On Sat, 28 Sep 2024, Harald Dunkel wrote:
> Hi folks,
> 
> On 2024-09-21 09:58:55, Harald Dunkel wrote:
> > NeilBrown wrote:
> >>
> >> We can guess though.  It isn't waiting for a lock - that would show in
> >> the above list - so it might be waiting for a wakeup, or might be
> >> spinning.
> >> The only wake-up I can imagine is in one of the memory-allocation calls,
> >> but if the system were running out of memory we would probably see
> >> messages about that.
> >>
> > 
> > I have seen something like this. I am running NFS inside a container,
> > using legacy cgroup. When it got stuck it claimed I cannot login
> > into the container due to out of memory. When it happens again, I
> > can send you the exact error message. The next hung nfsd is overdue,
> > anyway.
> > 
> 
> my NFS server got stuck again last night. Unfortunately the service was
> recovered by a colleague, so I had no chance to check the memory. Attached
> you can find the log files of both nfs container and LXC server, with
> /proc/sys/kernel/hung_task_all_cpu_backtrace set to 1.
> 
> I dropped the kernel mailing list from this reply, due to large attachments.
> Hopefully this was OK?
> 
> Hope this helps. Please mail if I can help
> Harri
> 

Thanks for the logs.  The point to flush_workqueue() being a problem,
presumably from nfsd4_probe_callback_sync(), though I'm not 100% sure of
that.  Maybe some deadlock in the callback code.  I'm not very familiar
with that code and nothing immediately jumps out.

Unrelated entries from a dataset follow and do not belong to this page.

Calculated properties

We ran GGA-PBE on a (110)-oriented slab of intermetallic PbBi (about 12 Å thick ({100} on the underlying cubic axes), with Zn for the outermost Pb) (remark: doubtful) and found that its density of states N(E) averaged over approximately EF ± 0.2 eV is 0.567 states/eV per atom.
When the intermetallic Ni2In3 (10-10) surface (space group P-3m1) (7.5 Å film) is calculated with GGA-PBEsol, the density of states N(E) averaged over approximately EF ± 0.2 eV is 0.495 states/eV per atom.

First-principles data

At the DFT-PBEsol level, a sheet of Sc4NOCl4 (remark: doubtful) shows a work function of 4.35 eV.
At the r2SCAN+D3(BJ) level, AuO2F6 (P-1) (-3% uniaxial strain along [100], other dimensions held) (remark: doubtful: the average over energy may be far from the value at the Fermi level itself, and can even change the other way) shows a density of states within about 0.2 eV of the Fermi energy of 0.671 states/eV per atom.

Calculated properties

Q: What does PET-MAD-S 1.6 (machine-learned potential) give for NbMoN2 [P63/mmc, no. 194]?
A: The lowest optical phonon at the zone centre (negative if imaginary) is 128.5 cm⁻¹.

Task: estimate the r²SCAN result for MoW2Al3O12 [C2/m].
Answer: volume 10.0 Å³ per atom

Q: What does r²SCAN give for a neutral W vacancy (site 1 of 3) in TaNb4W5 [P4/mmm] (40-atom cell, from the pure elements)?
A: The defect formation energy is 2.98 eV.

Task: estimate the rVV10 result for a Te dopant on a Se site (TeSe) (site 1 of 2) in SeS2 [P1, no. 1] (1/12 substitution).
Answer: calculated widest gap near the Fermi level 1.208 eV and calculated gap between filled and empty levels 1.208 eV

Task: estimate the GGA-PBEsol result for NiAu2Zn [P4mm, no. 99].
Answer: bulk modulus 168 GPa

Q: What does GGA-PBEsol give for the (11-20) MgInVCl6 surface [P312, no. 149] (6.3 Å thick layer)?
A: The electron affinity is 5.06 eV.

Q: What does DD-RSH-CAM give for a Si dopant on a P site (SiP) (next to 4 Al) in In3Al3P2As4 [P3m1, no. 156] (1/6 substitution) (remark: doubtful: the run may have ended in a false, metastable or unconverged electronic or spin state)?
A: The calculated widest gap near the Fermi level is 1.027 eV, the net spin moment of the cell is 0.000 μB and the largest spin moment on one atom is 0.000 μB.

Task: estimate the rev-vdW-DF2 result for neutral antisite Sb on the Te sublattice (SbTe) (3-fold site) in BiSb2Te4 [R-3m, no. 166] (28-site supercell) (remark: doubtful).
Answer: density of states within about 0.4 eV of the Fermi level 0.404 states/eV per atom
Compound; Symmetry; System; Theory; Remark; Result
Li10Zn4O9; P42/nmc; -; r2SCAN+D3(BJ)-ATM; -; hole mass (harmonic mean over directions) 2.062 m_e
CoNiInSb (cobalt nickel indium antimonide); Pmma; ε_biax = +3% in the (100) plane, all other strains zero; DFT-PBEsol; -; "mean distance to the nearest neighbour 2.560 Å; shortest distance from Ni to its first shell of neighbours 2.493 Å; longest distance from Ni to its first shell of neighbours 2.674 Å"
BeCu2SnSe4 (beryllium copper tin selenide); Aem2; -; PET-OMat-S (machine-learned potential); -; volume 22 Å³/atom
intermetallic Ti2IrAl5; C2/m; -; DFT (r2SCAN); -; volume 15 Å³/atom
Zn3Al2S5Se; R3; -; hybrid DFT (HSE06); -; calculated band gap 3.4 eV
BaSr2Bi2O6 (barium strontium bismuth oxide); I4/mmm; -; MACE-MPA-0+D3(BJ) (machine-learned potential); without LO-TO splitting; highest zone-center phonon 624 cm-1
WCo3; R-3m; on the lattice of NbCo3; DFT (r2SCAN); -; magnetic moment 0.4 μB/atom
intermetallic Pt7Co; I4/mmm; -; DFT-PBEsol; not the ground state; "density of states within about 0.4 eV of the Fermi level 1.458 states/eV per atom; largest spin moment on one atom 2.036 μB; highest zone-centre vibration of the computed cell 213.2 cm⁻¹"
First-principles data

[r²SCAN with HSE06 band edges] monoclinic Ge2SiO6 in C2/c, F_O center, Wyckoff position 8f (0.1, 0.17, 0.16): transition level above valence band (+1/0) = 3.60 eV, transition level below conduction band (+1/0) = 2.30 eV, transition level above valence band (0/-1) = 4.12 eV, transition level below conduction band (0/-1) = 1.78 eV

DFT results

r2SCAN gives the (010) surface of Sr3InAlSi2 [Imm2] (9.5 Å film) a workfunction of 3.20 eV.

SevenNet-l3i5 (machine-learned potential) gives intermetallic PdAu6 [P4/mmm, no. 123] a volume per atom of 19.2 Å³ per atom.

PBEsol+DMFT gives a neutral Cr vacancy in CuCrO2 [Cmcm] (32-atom cell) a largest persistent d-electron local moment in the paramagnet of 2.885 μB and a largest instantaneous d-shell magnetic moment of 3.040 μB.

Measurements on bulk Zr0.5Ti0.5O2 (alloy, Pbcn) find a band gap of 3.65 eV (diffuse reflectance at room temperature). HSE06 predicts that the (100) ordered Zr0.5Ti0.5O2 surface [P-42_1m, no. 113] (11.8 Å film) has a computed bandgap energy of 4.26 eV.

LDA predicts that a Na dopant on a Ca site in ordered Ba0.5Ca0.5Te2 [P4/nbm, no. 125] (1 in 8) (remark: doubtful: it includes the strain energy of another functional's geometry) has a ΔE_sub of 1.79 eV.

HSE06 predicts that a S dopant on a P site (next to 1 Al and 3 Ga) in AlBGa2P4 [P3m1, no. 156] (1 in 16) has a computed occupied-unoccupied gap of 0.000 eV.

PET-MAD-S 1.6 (machine-learned potential) predicts that a neutral Zr vacancy (site 3 of 3) in HfZr5N6 [P-6m2] (48-atom cell, from the pure elements) has a formation energy E_f of 4.67 eV.

HSE06 gives an In dopant on a Sn site in intermetallic YZnSn [P6_3/mmc, no. 194] (1 in 12) (remark: doubtful) a ΔE_sub of 0.40 eV.

HSE06 predicts that the (110) surface of PbSn2S2Se [Cmc21] (11.3 Å film) (remark: doubtful: the cell's symmetry or starting geometry may have kept it from a lower structure) has a surface energy per unit area of 0.03 J m-2.

PBEsol gives a (100) slab of LaCoGe3 (lanthanum cobalt germanide) [I4mm, no. 107] (4.3 Å film) a surface energy per unit area of 1.24 J m-2.

MACE-MPA-0 (machine-learned potential) predicts that a (11-20) slab of BaZn2Sb2 (barium zinc antimonide) [P-3m1, no. 164] (4.5 Å film) has a surface energy per unit area of 0.36 J m-2.

r2SCAN0 gives BeZn4Te5 (beryllium zinc telluride) [R3m, no. 160] a computed largest Eg near the Fermi energy of 3.507 eV and a computed occupied-unoccupied gap of 3.507 eV.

We ran PET-OMat-S (machine-learned potential) on Ni₃Sn₂Zr₂ (R3m) and found that its minimum optical phonon frequency ω_min at the Γ point (imaginary modes negative) is 91.97 cm⁻¹.
We ran MACE-MPA-0 (machine-learned potential) on NbSnY (P4/nmm) and found that its minimum optical phonon frequency ω_min at the Γ point (imaginary modes negative) is 74.90 cm⁻¹.
We ran PET-MAD-S 1.6 (machine-learned potential) on Ge₃SeTe₂ (P3m1) and found that its minimum optical phonon frequency ω_min at the Γ point (imaginary modes negative) is 50.63 cm⁻¹.
We ran DFT-PBEsol on Al₄CoIrRh₂ (R3̄m) and found that its minimum optical phonon frequency ω_min at the Γ point (imaginary modes negative) is 146.3 cm⁻¹.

r2SCAN meta-GGA run on interfacial Mg_Ge or Mg_Si defect in the Ge/Si(001) heterostructure, incorporated dose: 1.69x10^14 at/cm2 finished: energy relative to the main interface site (in place of Si, in the interior of Si) = 0.97 eV, energy relative to the main interface site (in place of Si, in the sixth atomic layer of Si) = 0.96 eV, energy relative to the main interface site (in place of Si, in the third atomic layer of Si) = 0.89 eV, energy relative to the main interface site (in place of Si, in the second atomic layer of Si) = 0.88 eV, energy relative to the main interface site (in place of Si, in the first atomic layer of Si) = 0.49 eV, energy relative to the main interface site (in place of Ge, in the first atomic layer of Ge) = 0.42 eV
r2SCAN meta-GGA run on hydrogen interstitial at the ScSi(010)/Si(001) interface, incorporated dose: 1.69x10^14 at/cm2 (remark: an idealized interface; this method failed its lab check) finished: energy relative to the main interface site (as an interstitial, in the interior of Si) = 1.90 eV, energy relative to the main interface site (as an interstitial, in the interface) = 0.00 eV, energy relative to the main interface site (as an interstitial, in the interior of ScSi) = -0.08 eV
r2SCAN meta-GGA run on S impurity on a mixed (Ge,Si) site at the interface between C49-TiSi2(010) and Si0.5Ge0.5(001), incorporated dose: 1.62x10^14 at/cm2 (remark: a nearly equal site gives another shift; a lone dopant may differ; an idealized interface; this method failed its lab check) finished: energy relative to the main interface site (as an interstitial, in the interior of Si0.5Ge0.5) = 3.36 eV, energy relative to the main interface site (in place of Ge, in the interior of Si0.5Ge0.5) = 3.15 eV, energy relative to the main interface site (in place of Ge, in the sixth atomic layer of Si0.5Ge0.5) = 3.08 eV, energy relative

I had thought that hung_task_all_cpu_backtrace would show a backtrace of
*all* tasks - I missed the "cpu" in there.
If if it happens again and if you can
  echo t > /proc/sysrq-trigger
to get stack traces of everything, that might help.  Maybe it won't be
necessary if I or someone else can spot a deadlock with
flush_workqueue().

Thanks,
NeilBrown